| Extracted text |
▶
Wa-nu-ken Showcase
More detailed information about who we are and what we do.

Of quillwork Michael says:
"I have been working in porcupine quills since 1998. . I was working on a project to reconstruct and furnish a 17th century Seneca Bark Longhouse and couldn’t find any Native people making woodland quilled pieces. Since then, I have made 17th and 18th century reproductions for museums, historic sites, and private collectors.
I make quilled knife sheathes, tab pouches, slit pouches, hair ornaments, powderhorn straps, bandoleer bags, woodland moccasins, strike-a-lite bags, belts, pipestems, bracelets, feather strips, and bags of any style. I know over 30 quillwork techniques as well as natural dye methods. My quillwork is done on handmade smoked braintanned leather and if need be stained dark brown with walnut hulls. I am a closet bibliophile and have amassed a large collection of books and ephemera relating to woodland material culture and have logged hundreds of hours in museum collections studying ethnographic pieces. I have taught quillwork at the Seneca-Iroquois Museum in Salamanca NY, the Akwesasne Museum in Akwesasne NY, the Rochester Museum and Science Center, the Oneida Nation Arts Program in Oneida WI, and Ganondagan State Historic Site in Victor NY."

On Basketry:
"Tonia and I work together on baskets. We work mainly in reproducing older styles of baskets leaving the “fancy” baskets to other weavers. We harvest the ash log, pound splints, cut and clean the splints, cut the hickory log, split out staves for rims, carve rimstock and handles, steam-bend the rims and handles, and weave the basket. It takes many hours of hard physical labor to produce the materials needed for baskets but it is all worth it when you work from tree to basket. Call us for details and availability of baskets.
We also work with elm bark. Once prolific in the area elm is now a rarity. Springtime is when we make elm bark baskets. We harvest only one elm per year to insure the trees survival. That makes this style of basketry exceptionally rare. We make sap buckets, spoons, ladles, bowls, trays, quivers, barrels, and storage bins from elm with hickory rims sewn with split elm bark cordage. I also work in birch bark but only to make arrow quivers or knife sheath lining."
◀
| Questions to answer |
1/ List the five places where, according to the Wa-nu-ken Showcase text, Michael has taught quillwork, and include the location given for each.
2/ In one or two sentences, explain why only one elm is harvested per year, using the reason stated in the Wa-nu-ken Showcase text.

| Dataset extract |
▶
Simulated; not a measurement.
{"formula": "Ta3Mo5", "space_group": "P2/m", "property": "relaxed structure and formation energy", "method": {"name": "r²SCAN", "program": "dft", "known_error": "On alloys and other crystals with few anions or none in our tests, it missed measured formation enthalpies by 0.05 eV per atom and volumes by 1.5% on average. Its competing phases and elements may have used any of our builds. Put on one zero, their energies agreed within 0.13 meV per atom in nine of ten, but about one magnetic run in fifty ended in another state."}, "notes": ["A learned potential took the relaxation's first steps, and DFT finished it. No distortion of lower symmetry was looked for, except any that an order of spins or orbitals brings, so the crystal may be unstable against one.", "The values with spin–orbit coupling rest on a further run, with no atom moved. All the others leave it out.", "The hull is built from a list of measured and predicted phases of these elements, in the same method. Most of those were relaxed by a learned potential and then loosely by DFT, which in a few left the potential's cell as it was.", "In our tests the cohesive energies of 22 transition metals missed by 0.4 eV per atom on average, and a compound carries its elements' errors in proportion.", "The states at the Fermi level are averaged over about 0.1 eV.", "A label such as Ta1 counts that element's sites, in the structure's order.", "The formation energy is relative to bcc Ta and bcc Mo."], "values": {"formation_energy_eV_per_atom": -0.179, "energy_above_hull_meV_per_atom": 14, "cohesive_energy_eV_per_atom": 6.68, "band_gap_eV": 0.0, "states_at_fermi_level_per_eV_per_atom": 0.49, "unenhanced_sommerfeld_coefficient_mJ_per_K2_per_mol_of_atoms": 1.15, "density_g_per_cm3": 12.94, "volume_Å3_per_atom": 16.41, "magnetic_order": "none", "formation_energy_with_spin_orbit_eV_per_atom": -0.185, "band_gap_with_spin_orbit_eV": 0.0, "states_at_fermi_level_with_spin_orbit_per_eV_per_atom": 0.48, "dimensions_of_bonding": 3, "is_polar": false, "nearest_neighbours_Å": {"Mo–Mo": 2.7, "Ta–Mo": 2.75}, "neighbours": {"Ta1": "10 Mo at 2.76 to 3.17 Å and 4 Ta at 3.17 Å", "Ta2": "10 Mo (7 at 2.75 to 2.80 and 3 at 3.19 to 3.20 Å) and 4 Ta (1 at 2.89, 1 at 3.15 and 2 at 3.17 Å)", "Mo1": "8 Mo (2 at 2.75, 4 at 3.22 and 2 at 3.24 Å) and 6 Ta (4 at 2.75 and 2 at 2.76 Å)", "Mo2": "8 Mo (5 at 2.72 to 2.78 and 3 at 3.21 to 3.24 Å) and 6 Ta at 2.80 to 3.20 Å", "Mo3": "8 Mo (3 at 2.70 to 2.72 and 5 at 3.21 to 3.29 Å) and 6 Ta (5 at 2.75 to 2.80 and 1 at 3.19 Å)"}, "lowest_mixture_of_other_formulas": [{"formula": "Ta2Mo3", "space_group": "I4/mmm", "share_of_atoms": 0.625, "formation_energy_eV_per_atom": -0.199, "structure_is_from": "Alexandria"}, {"formula": "TaMo2", "space_group": "I4/mmm", "share_of_atoms": 0.375, "formation_energy_eV_per_atom": -0.182, "structure_is_from": "OQMD"}], "energy_above_that_mixture_meV_per_atom": 14}, "structure": {"cell": {"a": 5.348, "b": 4.513, "c": 5.515, "beta": 99.6}, "sites": [["Ta", "1a", 0, 0, 0], ["Ta", "2n", 0.2419, 0.5, 0.371], ["Mo", "1c", 0, 0, 0.5], ["Mo", "2m", 0.4907, 0, 0.7463], ["Mo", "2n", 0.2597, 0.5, 0.8761]], "relaxed_in": "r²SCAN", "before_relaxation": {"source": "a calculated one from the Alexandria database", "space_group": "P2/m", "cell": {"a": 5.352, "b": 4.53, "c": 5.557, "beta": 99.87}, "sites": [["Ta", "1a", 0, 0, 0], ["Ta", "2n", 0.2431, 0.5, 0.3717], ["Mo", "1c", 0, 0, 0.5], ["Mo", "2m", 0.492, 0, 0.7474], ["Mo", "2n", 0.2584, 0.5, 0.8759]]}}, "notes_on_the_results": {"notes": ["Another structure of this formula, one from Alexandria in space group Immm, lies 10 meV per atom below the crystal. That structure has a formation energy of −0.189 eV per atom and 16.4 Å³ per atom, and is listed with 8 atoms in its primitive cell. On its own mesh of k-points, that structure's gap is zero in r²SCAN.", "No lower state came from starting with parallel spins."]}, "run_times": {"relaxation_and_ground_state": ["The learned potential PET-MAD, first guess at the structure, which DFT may not use (8 atoms): 11 s on 4 vCPUs (AMD EPYC).", "r²SCAN single point, 4 runs (8 atoms): from 7 s (72 k-points, spin-polarised) to 18 s (240 k-points, spin-polarised, light settings) on 4 vCPUs, summing to 51 s.", "r²SCAN single point (8 atoms, 672 k-points): 5 s on 16 vCPUs (AMD EPYC).", "r²SCAN relaxation, 2 runs (8 atoms, 6 steps): 7 s (280 k-points) and 22 s (672 k-points) on 16 vCPUs.", "r²SCAN single point with band energies (8 atoms, 336 k-points, bands at 454 k-points): 7 s on 16 vCPUs (AMD EPYC).", "r²SCAN single point with density of states (8 atoms, 168 k-points, 1,344-point k-mesh for the density of states): 11 s on 16 vCPUs (Intel Xeon).", "r²SCAN+SOC single point with density of states (8 atoms, 168 k-points, 1,344-point k-mesh for the density of states): 22 s on 16 vCPUs (AMD EPYC).", "Together these used 24 vCPU-minutes."]}}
◀
| Results in order |
1/
- Seneca-Iroquois Museum in Salamanca NY
- Akwesasne Museum in Akwesasne NY
- Rochester Museum and Science Center (no separate location is given)
- Oneida Nation Arts Program in Oneida WI
- Ganondagan State Historic Site in Victor NY

2/ Only one elm is harvested per year to make sure that the trees survive. Elm was once prolific in the area but is now a rarity.